Herbalife Will Be Exonerated After FTC Probe

Michael JOhnson,Herbalife,CEO

 

Herbalife Ltd. (HLF), the nutrition-product maker facing allegations that it runs a pyramid scheme, expects to be cleared of wrongdoing when regulators complete an investigation of the company.

“We anticipate at the end of the day we will be exonerated,” Chief Financial Officer John Desimone said in an interview. “We will wait to say anything more until the investigation is complete.”

The U.S. Federal Trade Commission is probing the Los Angeles-based maker of weight-loss shakes and nutritional supplements following accusations by billionaire hedge-fund manager Bill Ackmanthat the company misleads distributors, misrepresents sales figures and sells a commodity product at inflated prices. The Federal Bureau of Investigation also opened an investigation and several states are looking into complaints.

“We will respect the integrity of the investigations,” Desimone said. “We will fully cooperate and we have complete faith in our members and our business model.”

With a $1 billion bet against Herbalife, Ackman’s Pershing Square Capital Management LP is trying to profit from a drop in the shares. He’s been campaigning to shut down the company since December 2012, saying it exploits distributors rather than selling products to consumers.

Looking Glass

Ackman’s latest salvo came yesterday. Christine Richard, a Pershing-hired researcher who first brought Herbalife to Ackman’s attention, posted an article on investing website Seeking Alpha saying that Herbalife overvalued its bolivar sales in Venezuela amid currency devaluation, allowing the company to artificially inflate revenue and profit.

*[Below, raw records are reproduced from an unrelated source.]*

| formula | space group | case | method | remark | result |
|---|---|---|---|---|---|
| film of trigonal PtTe2(0001) on orthorhombic RuB2(001), fit 3 | - | - | ML-r²SCAN+rVV10 | this method failed a lab check | work of separation per unit area 1.59 J m⁻² |
| Zn2HgCrO6 | I4/m | - | ML-r²SCANh | - | ε∞ 5.21 |
| 1L phosphorene/Pd(111) interface | - | - | ML-r²SCAN+rVV10 | - | rigid work of separation 2.81 J m⁻² |
| non-crystalline Ta2O5-doped Ga2O3 (9 mol% Ta2O5) | - | - | ML-DFT-r2SCAN | a learned potential made the glass | E_form -2.33 eV atom⁻¹ |
| non-crystalline ZrO2-Al2O3-WO3 (20.5 mol% WO3 and 13.6 mol% Al2O3, balance ZrO2) | - | - | ML-r²SCAN+rVV10 | a learned potential made the glass | density (d) 5.36 g cm⁻³ |
| film of cubic LiBr(100) on cubic PbSe(100), fit 3 | - | - | ML-r²SCAN+rVV10 | this method failed a lab check | work of separation per unit area 0.33 J m⁻² |
| orthorhombic La2Ir2Cu | Immm, no. 71 | - | ML-DFT-r2SCAN | - | electrical resistivity at 300 K 48 μΩ·cm |
| monoclinic HfTeO5 | P21/c, no. 14 | - | ML-DFT-r2SCAN | - | bulk modulus K 150 GPa |
| monoclinic NbAs2(10-1)/cubic GeTe(100) contact | - | - | ML-r²SCAN+rVV10 with HSE06 band edges | this method failed a lab check | n-type SBH 0.55 eV |
| LiRh(CO3)2 | R-3 | - | ML-DFT-r2SCAN | - | εs 7.9 |
| LaSbON2 | P-1 | (1-20) surface | ML-r²SCAN+rVV10 | - | surface energy 0.99 J m⁻² |
| K4BN2Cl | P21/c | (11-2) surface | ML-r²SCAN+D4 | - | E_vac − E_VBM 1.98 eV |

Richard said the company has used an exchange rate of 10.7 bolivars against the U.S. dollar since March, while the black market rate for bolivars is closer to 100. Should Herbalife choose to shift to a weaker 50-bolivar rate, also allowed by the government, the company would likely be forced to take an asset writedown, she said.

Richard’s investigation purported to show that the currency devaluation and Herbalife’s policy of paying incentives in U.S. dollars created an impetus for Venezuelan distributors to buy more product and take it outside the country. Once abroad, these distributors reaped the arbitrage benefit and higher profit margins, Richard wrote.

True Demand

Herbalife’s Venezuela growth, therefore, wasn’t a reflection of true demand, she said. What’s more, the distributors could build sales organizations in other countries more cheaply and use that appearance of success as bait to recruit new participants, Richard wrote.

Desimone pushed back against this claim. Declining sales in Venezuela in the first six months of this year, driven by price increases, argue against Richard’s thesis that distributors there are buying excess product to sell elsewhere, he said.

Richard’s report is “extremely inaccurate in many respects” and the profit she attributed to Venezuela is “significantly overstated,” Desimone said in the interview.

Accounting rules and “facts and circumstances” led Herbalife to use the 10.7 bolivar exchange rate, the same as the majority of other companies, Desimone said.